Twitter Embeddings
While context embeddings are currently the hotest paradigm in natural language processing, I spent a fair amount of my Ph.D. on word embeddings for NLP tasks on Twitter data. In this blog post I want to share some unpublished results on the usage of Word2Vec and FastText embeddings, trained on Twitter data.
Word representations
A word representation is a mathematical object associated with each word, typically a vector, for which each dimension represents a word feature (Turian et al., 2010). Each feature represents some property of the word which sometimes can be syntactically or semantically interpreted. In a supervised setting, words are often represented as one-hot vectors. That is, binary vectors with a size equal to the vocabulary size and zeros on every position except for the position which equals the index of the word within the vocabulary. However, this means that during test time, unknown words will have no word-specific representation. Also, handling of rare words will be poor because they did not occur frequently enough during training. One way to solve this is to manually define a limited number of features. For example, the feature “word ends on -ed” is a good feature for a word which should be classified as a verb in the context of PoS tagging and is common with unseen verbs. Constructing feature vectors manually is a labor intensive task and requires a lot of domain knowledge. Moreover, when a new type of domain emerges such as social media microposts, domain knowledge is limited or non-existent and consequently requires a lot of effort to build new NLP systems. Therefore, new techniques which learn good features in an unsupervised way became highly popular.
Three types of word representations
Three types of unsupervised word representations exist (Turian et al., 2010):
- Distributional word representations: Based on a co-occurrence matrix of words and word or document contexts, per-word representations are inferred. Notable methods are Latent Semantic Analysis (LSA) (Dumais et al., 1988) and Latent Dirich-let Allocation (LDA) (Blei et al., 2003).
- Clustering-based word representations: A clustering approach is used to group words with similar properties together. For example, Brown word representations use a hierarchical clustering technique to group words at multiple levels of granularity (Brown et al., 1992).
- Distributed word representations: Using a predictive neural language model (Bengio, 2008), real-valued low-dimensional dense vectors are inferred for each word. These representations are better known as word embeddings. To deal with large corpora, fast and simple variants of neural language models have emerged such as Word2vec (Mikolov et al., 2013a) and FastText ( Bojanowski et al., 2017).
Distributional word representations are known to be very memory intensive while cluster-based word representations are limited in the number of clusters they can represent. In particular, Brown word representations are binary vectors making them either very large and sparse or small and limited in expressiveness. Distributed word representations are computationally intensive. However, the introduction of Word2vec word embeddings (Mikolov et al., 2013a) reduced the training time for creating word representations from weeks to days. Consequently, this makes distributed word representations very suitable for inferring word representations when a lot of (unlabeled) data are available.

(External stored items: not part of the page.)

r²SCAN with HSE06 band edges gives C incorporated on the N sublattice in N10Si7Sr (#7) (Wyckoff position 2a (0.63, 0.13, 0.3)) a number of unpaired electrons in the +3 charge state of 0.00, a number of unpaired electrons in the +2 charge state of 1, a number of unpaired electrons in the +1 charge state of 0.00, a number of unpaired electrons in the 0 charge state of 1 and a number of unpaired electrons in the -1 charge state of 0.00.
r²SCAN+rVV10 with HSE06 band edges predicts that Te on I's site in TmOI (P4/nmm) has a number of unpaired electrons in the +2 charge state of 1, a number of unpaired electrons in the +1 charge state of 0.00, a number of unpaired electrons in the 0 charge state of 1 and a number of unpaired electrons in the -1 charge state of 0.00.
r²SCAN with HSE06 band edges predicts that P vacancy in HgP2 (P43212) (site 8b at 0.02 0.02 0.63) (remark: further charges may be stable) has a number of unpaired electrons in the +1 charge state of 0.00, a number of unpaired electrons in the 0 charge state of 1 and a number of unpaired electrons in the -1 charge state of 0.00.
r²SCAN+rVV10 with HSE06 band edges gives a vacancy on the B sublattice in B2BaSe4 (#66) a number of unpaired electrons in the +2 charge state of 1, a number of unpaired electrons in the +1 charge state of 0.00, a number of unpaired electrons in the 0 charge state of 1, a number of unpaired electrons in the -1 charge state of 0.00, a number of unpaired electrons in the -2 charge state of 1 and a number of unpaired electrons in the -3 charge state of 0.00.
r²SCAN with HSE06 band edges gives Co incorporated on the Si sublattice in 6H-CSi (#186) (Wyck. 2b, frac. coords. 1/3 2/3 0.17) a number of unpaired electrons in the +1 charge state of 0.00, a number of unpaired electrons in the 0 charge state of 1, a number of unpaired electrons in the -1 charge state of 2 and a number of unpaired electrons in the -2 charge state of 3.
r²SCAN with HSE06 band edges gives Zn incorporated on the Ga sublattice in Rh2O3(II)-type Ga2O3 a number of unpaired electrons in the +2 charge state of 1, a number of unpaired electrons in the +1 charge state of 0.00, a number of unpaired electrons in the 0 charge state of 1 and a number of unpaired electrons in the -1 charge state of 0.00.
r²SCAN with HSE06 band edges predicts that antisite Ga on the Si sublattice in BaGa2O8Si2 (#15) (8f (0.14, 0.07, 0.9)) has a number of unpaired electrons in the +2 charge state of 1, a number of unpaired electrons in the +1 charge state of 0.00, a number of unpaired electrons in the 0 charge state of 1 and a number of unpaired electrons in the -1 charge state of 0.00.
r²SCAN with HSE06 band edges gives antisite Sn on the Zn sublattice in Ag2S4SnZn (#82) (remark: further charges may be stable) a number of unpaired electrons in the +2 charge state of 0.00, a number of unpaired electrons in the +1 charge state of 1 and a number of unpaired electrons in the 0 charge state of 0.00.
r²SCAN with HSE06 band edges gives In vacancy in Cu2In2Se3S (C2) (remark: further charges may be stable) a number of unpaired electrons in the 0 charge state of 1, a number of unpaired electrons in the -1 charge state of 0.00 and a number of unpaired electrons in the -3 charge state of 0.00.
r²SCAN with HSE06 band edges gives a vacancy on the Ge sublattice in GeN4SiZn2 (#82) (remark: further charges may be stable) a number of unpaired electrons in the -4 charge state of 0.00.
r²SCAN with HSE06 band edges gives a vacancy on the Ga sublattice in chalcopyrite Ga0.5Al0.5P (remark: further charges may be stable) a number of unpaired electrons in the +3 charge state of 0.00, a number of unpaired electrons in the +1 charge state of 0.00, a number of unpaired electrons in the -1 charge state of 2, a number of unpaired electrons in the -2 charge state of 1 and a number of unpaired electrons in the -3 charge state of 0.00.
r²SCAN+rVV10 with HSE06 band edges gives In incorporated on the Sn sublattice in ordered Sn0.125Ge0.875Te (#160) a number of unpaired electrons in the 0 charge state of 1 and a number of unpaired electrons in the -1 charge state of 0.00.
r²SCAN+rVV10 with HSE06 band edges predicts that P on Se's site in InSiSe3 (P-31m) has a number of unpaired electrons in the +1 charge state of 0.00, a number of unpaired electrons in the 0 charge state of 1 and a number of unpaired electrons in the -1 charge state of 0.00.
r²SCAN with HSE06 band edges gives N incorporated on the Se sublattice in stannite-type Cu2GeSe4Zn (remark: further charges may be stable) a number of unpaired electrons in the 0 charge state of 1 and a number of unpaired electrons in the -1 charge state of 0.00.
r²SCAN with HSE06 band edges predicts that Mg vacancy in MgAl2SiN4 (I-42m) (remark: further charges may be stable) has a number of unpaired electrons in the -1 charge state of 1 and a number of unpaired electrons in the -2 charge state of 0.00.
r²SCAN+rVV10 with HSE06 band edges gives Zr incorporated on the Lu sublattice in LuTe2Tl (#166) a number of unpaired electrons in the +1 charge state of 0.00, a number of unpaired electrons in the 0 charge state of 1 and a number of unpaired electrons in the -1 charge state of 2.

Word2vec and FastText word embeddings
Word2Vec embeddings
The Word2vec method (Mikolov et al., 2013a) for learning word representation is a very fast way of learning word representations. The general idea is to learn a word representation of a word by either predicting the surrounding words of that word in a sentence (Skip-gram architecture) or to predict the center word in a sentence, given all surrounding/context words (Continuous Bag-Of-Words architecture). Both architectures are quite simple and only consist of the the word representations themselves that should be learned. No additional weights or layers as is common in neural network architectures.
The Word2vec method does not take into account character information on threats words as atomic units. For example, the words run,runs and running all have the same root run which could be modeled as a single semantic unit and the suffixes ∅, s and ning slightly change that meaning. These suffixes are shared with other verbs and hence could be represented as a unit of semantic meaning which changes the overall meaning of a word. Currently, this is not taken into account. Additionally, large corpora contain many rare words for which either low-quality representations are learned or no representations at all. Especially in the context of Twitter microposts where many words are misspelled, abbreviated or replaced by slang words, it would be useful to recognize parts of a word that can be used for properly representing the full word.
FastText word embeddings
The FastText method (Bojanowski et al., 2017), which can be considered the successor of Word2vec because it uses the sample setup, does take into character-level information. The idea is to learn representations for character n-grams. A character n-gram is a set of n consecutive characters. These character n-grams are learned in a such a way that the sum of all character n-grams contained in a word equal the word representation of that word, i.e. the sum all context/surrounding word representation. The advantage of this approach is that no specific ‘useful’ character sequences are defined in advance and that unknown/rare words can still be represented by the sum of the character representations, even if no word representation is available. Moreover, in a noisy context where some characters are missing or are added to a word, the original meaning can still be constructed. For example: running, runnning and runnin all have the same meaning but the latter two words would be considered unknown words in the case of Word2vec word embeddings. This property will show to be very useful in the context of noisy Twitter microposts.
Examples
I trained Word2vec embeddings on a corpus of 400 million Twitter microposts (tweets), containing roughly 5 billion words. Below is an table which contains the most similar words to “running” and “:)”.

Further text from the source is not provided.